__Assignment__: For each of the following statements, indicate whether it agrees with the judgment on prescription below, answering yes or no and quoting exactly the words that decide the matter. 1. The debt in Investec became due on 18 September 2002. 2. The court in Investec overruled Oliff. 3. The prescriptive period held to apply in the present case was three years.

__Text for analysis__:
16 Counsel for the defendant relied on
Investec Bank Ltd v Erf
Elandspoort (pty) Limited and Others.
[9]
In that case, the debt had become due on 18 September 2002.
[10]
But by then, a notarial bond which had been registered as security
for the debt owed by the defendant under a lease had been
cancelled.
[11]
So when the debt became due, the debt was no longer one secured by a
mortgage bond.
17 The court in
Investec
referred to academic
criticism of
Oliff,
[12]
observing that the weight of academic authority supported the view
that once the security ceased to exist, "the debt is no
longer
secured and the prescriptive period then becomes three years as it is
with any other debt … .”
[13]
18 But the court in
Investec
did
not overrule
Oliff,
by which I therefore remain bound. In my
view the conclusion in
Investec
is consistent with
Oliff.
When the debt under scrutiny in
Investec
fell due, it was
not a debt secured by a mortgage bond; in
Oliff
it was.
19 In the present case, when the debt
fell due it was secured by mortgage bonds and, on the authority of
Oliff,
what thereafter befell the bonds is of no legal
relevance. I therefore hold that the prescriptive period applicable
was thirty years
and that the defence of prescription must therefore
fail.
20 I turn to the question whether the
payments on account of the claim submitted by the plaintiff in the
insolvency of the principal
debtor interrupted prescription.
21 The starting point is
s 14
of the
Prescription Act:
(1
)
The running of prescription shall be interrupted by an express
or tacit acknowledgement of liability by the debtor.
(2)
If the running of prescription is interrupted as contemplated
in subsection (1), prescription shall commence to run afresh from the

day on which the interruption takes place or if at the time of the
interruption or at any time thereafter the parties postpone
the due
date of the debt from the date upon which the debt again becomes due.
22
Consolidated
Textile Mills,
to which I
referred earlier, is authority for the proposition that "debtor"
in
s 14
means only the debtor himself or possibly his agent appointed
by him and excludes the debtor's trustee in insolvency. The factual

situation considered in
Consolidated
Textile Mills
concerned a
company in liquidation. The court held
[14]
that "[o]nce a company has been placed in liquidation, it can no
longer be sued for a debt owing by it" and that an action
to
enforce a claim proved against a company in liquidation would lie not
against the company but against the liquidator himself.
[15]
That is not the law today. The position of an insolvent and his
trustee in this context did not arise for consideration in
Consolidated
Textile Mills
and
the observation
[16]
that the equivalent provision in the predecessor to the Prescription
Act, 18 of 1943, did not contemplate the position of an insolvent

debtor was therefore
obiter.

__Records shown__:
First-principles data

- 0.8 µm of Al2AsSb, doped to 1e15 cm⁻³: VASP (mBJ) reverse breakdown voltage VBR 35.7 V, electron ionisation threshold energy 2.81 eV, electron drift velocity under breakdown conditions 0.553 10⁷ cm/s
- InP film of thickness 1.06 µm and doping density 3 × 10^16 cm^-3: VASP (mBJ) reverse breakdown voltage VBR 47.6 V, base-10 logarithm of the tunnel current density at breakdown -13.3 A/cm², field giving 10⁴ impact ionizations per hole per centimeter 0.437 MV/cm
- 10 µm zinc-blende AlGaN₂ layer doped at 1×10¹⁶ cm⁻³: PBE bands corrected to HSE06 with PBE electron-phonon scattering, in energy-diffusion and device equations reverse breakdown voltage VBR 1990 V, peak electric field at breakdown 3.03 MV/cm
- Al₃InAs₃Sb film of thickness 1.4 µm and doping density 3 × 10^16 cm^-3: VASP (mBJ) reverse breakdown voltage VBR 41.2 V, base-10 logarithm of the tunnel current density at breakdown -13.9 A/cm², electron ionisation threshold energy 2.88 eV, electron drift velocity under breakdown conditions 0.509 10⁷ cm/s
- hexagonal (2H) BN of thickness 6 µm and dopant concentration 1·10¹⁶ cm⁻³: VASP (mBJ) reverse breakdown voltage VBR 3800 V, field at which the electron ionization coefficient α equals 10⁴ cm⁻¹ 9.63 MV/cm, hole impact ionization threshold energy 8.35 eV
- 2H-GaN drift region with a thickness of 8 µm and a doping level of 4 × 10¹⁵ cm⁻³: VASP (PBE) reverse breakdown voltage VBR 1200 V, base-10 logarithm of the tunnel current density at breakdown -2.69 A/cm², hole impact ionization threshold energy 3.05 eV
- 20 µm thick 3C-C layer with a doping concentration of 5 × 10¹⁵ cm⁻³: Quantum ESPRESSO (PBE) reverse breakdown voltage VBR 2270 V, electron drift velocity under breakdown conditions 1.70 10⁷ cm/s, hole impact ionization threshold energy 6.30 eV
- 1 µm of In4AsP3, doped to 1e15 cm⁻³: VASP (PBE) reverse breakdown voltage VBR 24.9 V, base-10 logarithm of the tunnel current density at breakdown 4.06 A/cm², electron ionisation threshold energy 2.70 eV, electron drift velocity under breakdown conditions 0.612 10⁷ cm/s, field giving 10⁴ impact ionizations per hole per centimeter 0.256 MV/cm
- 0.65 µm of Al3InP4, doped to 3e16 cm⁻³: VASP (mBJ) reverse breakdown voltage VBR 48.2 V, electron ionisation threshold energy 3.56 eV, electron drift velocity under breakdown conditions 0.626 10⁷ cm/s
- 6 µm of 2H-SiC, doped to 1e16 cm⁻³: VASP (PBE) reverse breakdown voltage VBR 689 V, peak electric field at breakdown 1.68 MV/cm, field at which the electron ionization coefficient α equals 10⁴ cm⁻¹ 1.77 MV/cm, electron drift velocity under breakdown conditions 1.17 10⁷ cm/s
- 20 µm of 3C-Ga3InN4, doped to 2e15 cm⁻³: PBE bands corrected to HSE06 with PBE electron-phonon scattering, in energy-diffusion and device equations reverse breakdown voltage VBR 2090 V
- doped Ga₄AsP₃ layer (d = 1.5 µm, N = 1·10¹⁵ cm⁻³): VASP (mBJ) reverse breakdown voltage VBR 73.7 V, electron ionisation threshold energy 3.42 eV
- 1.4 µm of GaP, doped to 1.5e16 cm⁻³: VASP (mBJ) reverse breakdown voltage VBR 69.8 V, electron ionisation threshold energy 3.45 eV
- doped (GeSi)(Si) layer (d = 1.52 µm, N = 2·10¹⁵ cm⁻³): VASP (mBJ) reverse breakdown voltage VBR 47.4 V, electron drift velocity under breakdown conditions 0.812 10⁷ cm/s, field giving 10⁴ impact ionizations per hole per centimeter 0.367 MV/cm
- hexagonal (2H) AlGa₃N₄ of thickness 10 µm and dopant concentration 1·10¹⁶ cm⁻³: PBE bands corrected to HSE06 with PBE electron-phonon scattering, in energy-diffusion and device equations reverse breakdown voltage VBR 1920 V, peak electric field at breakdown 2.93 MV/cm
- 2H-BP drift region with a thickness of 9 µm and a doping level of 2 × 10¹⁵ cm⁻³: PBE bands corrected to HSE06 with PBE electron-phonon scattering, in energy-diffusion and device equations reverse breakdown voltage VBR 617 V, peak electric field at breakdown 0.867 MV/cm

__Solution to this task__:
1. Yes: "the debt had become due on 18 September 2002"
2. No: "did not overrule Oliff"
3. No: "the prescriptive period applicable was thirty years"